In reality, however, whether an urgent cause actually exists will depend on the specific circumstances of the case. It goes without saying that an urgent cause for summary dismissal will only exist very rarely. If an employer is hesitant in effecting a summary dismissal, it will be void regardless of whether an urgent cause did actually exist.
If an employee who has been summarily dismissed wishes to contest the existence of an urgent cause, he may, in principle, take two courses of action. He may claim that the termination was void since no UWV WERKbedrijf permit was obtained or he may acquiesce in the termination but seek to recover damages on the grounds that it was unlawful. These damages are limited to the amount of salary which the employee would have received during the notice period had it been properly observed, or to the actual damages directly resulting from the dismissal. In most cases, the employee claims that the termination was void, especially if he has become unemployed as a result. If the contract of employment contains a non-competition clause, however, the employee may prefer to recover damages, since, as a consequence of this liability, the employer is precluded from invoking such a clause.
Both employers and employees may request that the court rescind a contract of employment on the grounds of “serious cause”. A serious cause will be deemed to exist if either: I. the circumstances are such that they would have amounted to an “urgent cause” for summary dismissal if the contract had been terminated instantly; or II. there is a change of circumstances of such a nature that the contract should in all reasonableness be terminated instantly or on short notice.
The party against whom the request for rescission is directed, generally the employee, may submit a defence. If the court deems that serious cause does indeed exist, it will rescind the contract. If rescission is granted on the basis of serious cause due to a change in circumstances, the court may award one of the parties, generally the employee, compensation in an amount which it deems reasonable under the circumstances.

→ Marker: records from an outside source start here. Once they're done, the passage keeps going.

Computed values

compound & space group & system & functional & result \\
\hline
orthorhombic MgBe₂Te₃ & Cmc2₁ & temperature: 900, carriers: electrons, doping: 19 & AMSET, without screening, in r2SCAN with spin-orbit coupling & electron mobility at 900 K (AMSET) 16 cm² V⁻¹ s⁻¹; S (AMSET, n_e = 10¹⁹ cm⁻³, T = 900 K) -537 uV/K; n-type PF_max at 900 K calculated with AMSET 46.3 μW/(cm K²) \\
monoclinic Ga2S3 & Cc & - & AMSET without the carriers' screening of phonons (r2SCAN's bands fitted to HSE06's, with spin-orbit coupling) & electron mobility at 900 K (AMSET) 20 cm² V⁻¹ s⁻¹; n-type PF_max at 900 K calculated with AMSET 3.2 μW/(cm K²); S (AMSET, n_e = 10¹⁹ cm⁻³, T = 900 K) -281 uV/K; peak dimensionless figure of merit for electron carriers at 900 K with an assumed phonon thermal conductivity κ_ph 0.24; μ_e (AMSET, 900 K, second-best axis) 16 cm² V⁻¹ s⁻¹; electron POP scattering rate at 900 K (undoped crystal) 231.7 per ps \\
tetragonal Mg₂HgZn₂Se₅ & I4̄m2 & - & AMSET without the carriers' screening of phonons (r2SCAN's bands fitted to HSE06's, with spin-orbit coupling) & electron mobility at 900 K (AMSET) 38 cm² V⁻¹ s⁻¹; n-type PF_max at 900 K calculated with AMSET 2.7 μW/(cm K²); S (AMSET, n_e = 10¹⁹ cm⁻³, T = 900 K) -215 uV/K; peak dimensionless figure of merit for electron carriers at 900 K with an assumed phonon thermal conductivity κ_ph 0.21; μ_e (AMSET, 900 K, second-best axis) 41 cm² V⁻¹ s⁻¹; electron POP scattering rate at 900 K (undoped crystal) 227.5 per ps \\
monoclinic InGaSnO₅ & P2/m & - & AMSET without the carriers' screening of phonons (r2SCAN's bands fitted to HSE06's, with spin-orbit coupling) & electron mobility at 900 K (AMSET) 18 cm² V⁻¹ s⁻¹; n-type PF_max at 900 K calculated with AMSET 2.4 μW/(cm K²); S (AMSET, n_e = 10¹⁹ cm⁻³, T = 900 K) -257 uV/K; peak dimensionless figure of merit for electron carriers at 900 K with an assumed phonon thermal conductivity κ_ph 0.18; μ_e (AMSET, 900 K, second-best axis) 18 cm² V⁻¹ s⁻¹; electron POP scattering rate at 900 K (undoped crystal) 329.0 per ps \\
monoclinic CdZn₂Se₃ & Cc & - & AMSET without the carriers' screening of phonons (r2SCAN's bands fitted to HSE06's, with spin-orbit coupling) & electron mobility at 900 K (AMSET) 92 cm² V⁻¹ s⁻¹; n-type PF_max at 900 K calculated with AMSET 4.9 μW/(cm K²); S (AMSET, n_e = 10¹⁹ cm⁻³, T = 900 K) -194 uV/K; peak dimensionless figure of merit for electron carriers at 900 K with an assumed phonon thermal conductivity κ_ph 0.34; μ_e (AMSET, 900 K, second-best axis) 91 cm² V⁻¹ s⁻¹; electron POP scattering rate at 900 K (undoped crystal) 119.3 per ps \\
Rb2CrO4 & Pnma & - & AMSET without the carriers' screening of phonons (r2SCAN's bands fitted to HSE06's, with spin-orbit coupling) & electron mobility at 900 K (AMSET) 0.0 cm² V⁻¹ s⁻¹; n-type PF_max at 900 K calculated with AMSET 0.1 μW/(cm K²); S (AMSET, n_e = 10¹⁹ cm⁻³, T = 900 K) -627 uV/K; peak dimensionless figure of merit for electron carriers at 900 K with an assumed phonon thermal conductivity κ_ph 0.01; μ_e (AMSET, 900 K, second-best axis) 0.0 cm² V⁻¹ s⁻¹; electron POP scattering rate at 900 K (undoped crystal) 4535.5 per ps \\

{"compound": "PbLaAuSeTe2", "space_group": "Cmcm", "system": "on the lattice of PbLaAgSeTe2", "method": "PET-OMAD-S (machine-learned potential)", "remark": "without LO-TO splitting", "top optical phonon [cm⁻¹]": 155}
{"compound": "HfZrO4", "space_group": "P21/m", "system": "-0.5% biaxial strain in the (010) plane", "method": "PET-MAD-S 1.6 (machine-learned potential)", "total energy per atom referenced to zero strain [meV/atom]": 0.523, "average in-plane normal stress (+ tensile, − compressive) [GPa]": -1.538}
{"compound": "In3Al2P4Sb", "space_group": "R3m", "system": "+4.5% biaxial strain in the (0001) plane, other dimensions held", "method": "PET-OMAD-S (machine-learned potential)", "remark": "without LO-TO splitting", "highest-frequency Γ mode without LO–TO splitting [cm^-1]": 406}
{"compound": "hexagonal Al3Ni2Sr", "space_group": "P6/mmm", "method": "DFT-r2SCAN", "electronic DOS in a window of about ±0.2 eV centered on the Fermi energy [states/eV per atom]": 0.775}
{"compound": "trigonal MgRbSbI6", "space_group": "P312", "system": "P = 2 GPa", "method": "DFT-r2SCAN", "mean clamped-ion dielectric constant": 4.592, "zero-frequency electronic refractive index (directional average)": 2.143, "linear birefringence (e-ray index minus o-ray index)": -0.177}
{"compound": "monoclinic AlGaInAs3", "space_group": "Cm", "method": "DFT-PBEsol", "m_e* [m_0]": 0.04}
{"compound": "cubic InMg7", "space_group": "Fm-3m", "method": "PET-MAD-S 1.6 (machine-learned potential)", "bulk modulus B [GPa]": 40}
{"compound": "orthorhombic Al3Mo2", "space_group": "Fdd2", "method": "PET-OMAD-S (machine-learned potential)", "formation energy per atom [eV per atom]": -0.10}
{"compound": "monoclinic ordered LiGaS1.5Se0.5", "space_group": "C2", "system": "shear strain of +6.75% between the [001] and [010] directions", "method": "DD-r²SCANH", "calculated E_gap [eV]": 4.63}
{"compound": "trigonal SrZnO2 (strontium zinc oxide)", "space_group": "P3121", "method": "MACE-MPA-0 (machine-learned potential)", "bulk modulus B [GPa]": 88}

gas-phase dissociative electron attachment e⁻ + Hf(NMe2)4 → Hf(NMe2)3 + NMe2⁻
functional: ωB97M-V//ωB97X-D3(BJ)
remark: not checked against measurements
thermochemical threshold energy at 0 K: 3.69 eV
DFT results

P63/mmc BN(0001)/P63/m Sr3GaN3(0001) stack; r2SCAN+rVV10; work of interfacial separation 0.37 J m⁻²; shortest interatomic distance across the interface 3.29 angstrom; dipole potential step across the interface -0.41 eV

compound	space group	functional	remark	energy of mixing from Y3AlO6 and In3AlO6 in the R3 structure [meV/atom]
YIn2AlO6	R3	SCAN	doubtful: it includes the strain energy of another functional's geometry	14.05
Simulation summary

Task: estimate the r2SCAN+D3(BJ) result for lanthanum thallium oxide (LaTlO<sub>3</sub>) (P6<sub>3</sub>/mmc).
Answer: V/N 16.4 Å3/atom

DFT results

MACE-MPA-0 (machine-learned potential) predicts that Mg₂AuAgZnCd (space group No. 156) (SL with (m, n) = (2, 2)) has a formation energy of -0.22 eV per atom.
rSCAN gives Ti₂InN (space group No. 194) a calculated bandgap of 0.00 eV. As measured, Ti2InN (P63/mmc) has a band gap of 0 eV (Cr2AlC type, a metal, no gap).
SnSiGe2 [Pm], -1% uniaxial strain along [010] by DFT (r2SCAN) -> distance from silicon to the furthest atom in its first coordination sphere 2.545 Å, ⟨ε⊥⟩ 0.204 %
ZnHg3SeTe3 [R3m] by revTPSS (remark: doubtful: it includes the strain energy of another functional's geometry) -> E_f -0.2 eV atom⁻¹
GeSb₂Se₄ [R3̄m, rhombohedral], at 1 GPa by DFT-LDA -> lowest Γ-point phonon frequency excluding acoustic modes (imaginary reported as negative) 46.63 cm^-1
PbSnSe2 [P4/nmm] by GAM -> calculated Eg 0.7 eV
Ti₂ZrSSe₅ [P3m1, trigonal] by HSE06+D3(BJ) -> lowest Γ-point phonon frequency excluding acoustic modes (imaginary reported as negative) 32.56 cm^-1
Sr₆GeO₈ [Fm3̄m, cubic] by PET-OMat-S+D3(BJ) (machine-learned potential) -> average volume per atom 17 Å3/atom
cobalt oxide (CoO) [Cmc2₁, orthorhombic] by HSE12s (remark: doubtful: it relaxed to a cell whose proportions differ from the given one's by over 8%) -> maximum site-projected spin moment 2.642 μ_B; vs measured: CoO (Fm-3m): ordered moment 3.8 μB (for Co, bulk)
BiRb₂OF₅ [I4mm, tetragonal] by hybrid DFT (HSE06) (remark: doubtful: two programs disagree under PBEsol) -> c 9.746 Å
La₂MgSiO₆ [C2/m, monoclinic], on the lattice of MgLa2TiO6 by DFT (r2SCAN) -> ⟨ε∞⟩ 4.312, orientationally averaged refractive index in the long-wavelength limit 2.077
tetragonal NbYO₄ [I4₁/a, tetragonal], -1.5% uniaxial strain along [001] by DFT (r2SCAN) -> average volume per atom 12 Å3/atom; vs measured: unstrained NbYO4 (C2/c): volume 12.22 Å³/atom (diffraction)
MgCdPtO4 [Imma] by DFT (PBEsol) -> average volume per atom 12 Å3/atom
MgPbPAs [I212121] by GLLB-SC -> calculated smallest direct gap 0.752 eV
Mo, +1.6% biaxial strain in the (110) plane by DFT-LDA -> N(E) within ~0.2 eV of EF 0.607 states/eV per atom, average Fermi velocity 8.039 10⁵ m/s, strain energy per atom 11.62 meV atom⁻¹, average in-plane stress (tensile positive) 7.175 GPa
cadmium indium aluminum oxide (CdInAlO₄) [Imma, orthorhombic] by DFT (r2SCAN) -> lowest Γ-point phonon frequency excluding acoustic modes (imaginary reported as negative) 110.5 cm^-1, lattice thermal conductivity at 300 K, averaged over x, y and z 12.87 W/(m K), lattice thermal conductivity (κxx + κyy + κzz)/3 at 300 K with one isotope per element 13.03 W/(m K)
Fe-Al compound FeAl₃ [P4₂/mnm, tetragonal] by BEEF-vdW -> average volume per atom 16 Å3/atom
SnZnCu₂S₂Te₂ [Fmm2, orthorhombic], at 4 GPa by hybrid DFT (HSE06) -> average volume per atom 23 Å3/atom
sodium tantalum bismuth oxide (Na₂TaBiO₆) [R3, rhombohedral], -1.6% biaxial strain in the (0001) plane by DFT (PBEsol) -> lowest Γ-point phonon frequency excluding acoustic modes (imaginary reported as negative) 93.40 cm^-1, ⟨ε∞⟩ 5.799, orientationally averaged refractive index in the long-wavelength limit 2.408, optical birefringence (extraordinary minus ordinary) 0.072
Cd₂Pb₂SSe₃ [Pm, monoclinic] by hybrid DFT (HSE06) -> calculated smallest direct gap 1.032 eV
Bi₅Sn₂Ga₂Zn₂Sb [C2, monoclinic] by PET-OMat-S (machine-learned potential) -> shear sound speed (polycrystalline) 1.557 km/s, ΘD (elastic) 158.4 K
Cs4BaSr3Bi4 [I-42m], +1.6% biaxial strain in the (001) plane, other dimensions held by hybrid DFT (HSE06) -> calculated smallest direct gap 1.175 eV, strain energy per atom 2.385 meV atom⁻¹, average in-plane stress (tensile positive) 0.443 GPa
MgZn5S3Te3 [P3m1] by DFT (r2SCAN) -> effective mass of electrons 0.18 m_e
Ba-Eu-Ca-Mg compound Ba₂EuCaMg₂ [I4/mmm, tetragonal] by AM05+U (remark: not the ground state) -> calculated Eg 0.0 eV
Nb₄Se₃S₅ [Cm, monoclinic] by r²SCAN+D3(BJ) -> average volume per atom 20 Å3/atom
Hf₂Ge₂SeS [P4mm, tetragonal] by DFT (PBEsol) -> Γ-point frequency of the computational cell's topmost phonon branch 272.9 cm^-1, excess enthalpy over a mechanical mixture of P4/nmm HfGeSe and P4/nmm HfGeS 13.05 meV atom⁻¹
Simulation summary

r2SCAN gives C impurity at the hcp Ru (10-11)[1-210] symmetric tilt GB (1.52 solute atoms per nm²) (remark: this method missed its lab check) a segregation energy at the most stable site, relative to the most stable site in bulk Ru (negative = bound) of -0.45 eV.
Simulation summary

| formula | symmetry | theory | result |
|---|---|---|---|
| Zr-Mn-Ga-Sn compound ZrMn₆GaSn₅ | No. 187 | DFT (r2SCAN) | magnitude of the Mn quadrupole coupling constant 28.8 MHz; highest pure quadrupole resonance frequency of manganese 8.21 MHz; principal EFG component V_zz at the Ga site -7.10 ×10²¹ V/m²; η_Q(Ga) 0.50; magnitude of the Ga quadrupole coupling constant 29.4 MHz; highest pure quadrupole resonance frequency of gallium 15.3 MHz |
| calcium gallium oxide (Ca₆Ga₂O) | No. 14 | DFT (r2SCAN) | magnitude of the O quadrupole coupling constant 0.297 MHz; highest pure quadrupole resonance frequency of oxygen 0.083 MHz |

DFT results

Task: estimate the DFT (PBEsol) result for ordered In0.5Ga0.5Sb0.75As0.25 in No. 99.
Answer: ΔE_f 0.03 eV/atom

We ran PBE+D3(BJ) on ordered NbMoS2.5Se1.5 (space group P3m1, trigonal) (+2.4% isotropic strain within the (0001) plane) and found that its calculated E_gap is 0.0 eV.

DFT results

Formula & Space group & Theory & Result \\
\hline
SnIBr & Imma & r²SCAN+rVV10, averaged at 300 K & avg. mh* 0.18 m_0 \\
B2 RhBe & - & DFT (PBE) & net spin moment 0.00 μB per atom \\
trigonal NaGe2H2(OH) & P-3m1, trigonal & r²SCAN+rVV10 & me* 0.10 m_0 \\
RbK2CuS2 & C2/c & r²SCAN+rVV10 & ΔEf -1.07 eV atom⁻¹ \\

formula & symmetry & functional & formation energy [eV/atom] \\
\hline
Cd₂CaS₃ & P3̄m1, trigonal & r2SCAN+rVV10 & -1.31 \\
AuPt & P6₃mc, hexagonal & DFT (r2SCAN) & 0.03 \\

Simulation summary

According to PET-MAD-S 1.6 (machine-learned potential), Nb₂WCN₂ (P6̄m2) has a formation energy per atom of -0.75 eV per atom.
At the mBEEF level, Zr3Si2Ge (C2/c) (remark: doubtful: it includes the strain energy of another functional's geometry) shows a formation energy per atom of -0.89 eV per atom.
At the HSE level, MnP-type zirconium monotelluride shows a formation energy per atom of -1.05 eV per atom.
According to PET-MAD-S 1.6 (machine-learned potential), LaAuCuPt (Cmc2₁) has a formation energy per atom of -0.68 eV per atom.
At the SevenNet-l3i5 (machine-learned potential) level, Ga₃AlPSb₃ (P3m1) shows a formation energy per atom of -0.20 eV per atom.
At the DFT-LDA level, InAl₃Sb₃As (P1) (remark: doubtful: it includes the strain energy of another functional's geometry) shows a formation energy per atom of -0.21 eV per atom.
According to vdW-DF-cx, Ta₃Nb₄N₇ (I4/mmm) (remark: doubtful: it includes the strain energy of another functional's geometry) has a formation energy per atom of -1.20 eV per atom.
At the r²SCAN level, MgHgZn₄Te₆ (Cm) shows a formation energy per atom of -0.57 eV per atom.
At the DFT-LDA level, Nb₂PdPtGe₂ (Pmc2₁) shows a formation energy per atom of -0.58 eV per atom.
According to MACE-MPA-0 (machine-learned potential), Sn₂SSe₂Te (Imm2) has a formation energy per atom of -0.30 eV per atom.
At the GGA-PBEsol level, Fe₃Co₂Si₃ (Cmmm) shows a formation energy per atom of -0.51 eV per atom.
According to MACE-MPA-0 (machine-learned potential), Hf3TiNi4Si4 (P-43m) has a formation energy per atom of -0.76 eV per atom.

Compensation is generally calculated according to the following formula: A x B x C.
For the purpose of this formula: A is equal to the employee’s years of service. Years of service before the age of 35 count for 0,5 years of service; between the ages of 35 and 45 count for 1, years of service between the ages of 45 and 55 count for 1,5 and years of service after the employee has reached the age of 55 count for 2;
B is equal to the employee’s salary, including his holiday allowance, and, depending on the circumstances, other benefits such as a bonus;
C is the correction factor, which in most cases will be set at 1. Depending on the circumstances – who is at fault and to what degree C may be adjusted upwards or downwards.
If an employer who has requested rescission is not willing to pay the amount of compensation which he has been ordered to pay to the employee, the court will grant him a certain number of days within which to withdraw his request. Conversely, an employee may withdraw his request for rescission if he deems the compensation awarded by the court to be too low. If a request is withdrawn, the contract of employment will not be rescinded but will continue.
If it is not withdrawn, however, the contract will be definitively rescinded and there will be an obligation to pay compensation in the amount awarded by the court. Appeal from the court’s decision is not possible, except in the rare event that a fundamental legal principle has been violated in such a manner that the matter cannot have been handled fairly and impartially.
If a contract of employment is terminated unilaterally by the employer, even if an UWV WERKbedrijf permit has been obtained and the proper notice period observed, the employee may file a legal action alleging that the termination was “obviously unreasonable”. Termination will be deemed obviously unreasonable if either no reason, a mere pretext, or a false reason is given, or if the hardship endured by the employee is disproportionate to the employer’s interests.
In such an event, the employee may claim reinstatement or compensation in an amount to be determined by the court. This compensation differs from that which is paid when a contract of employment is rescinded. It is not determined in accordance with the formula mentioned before under V.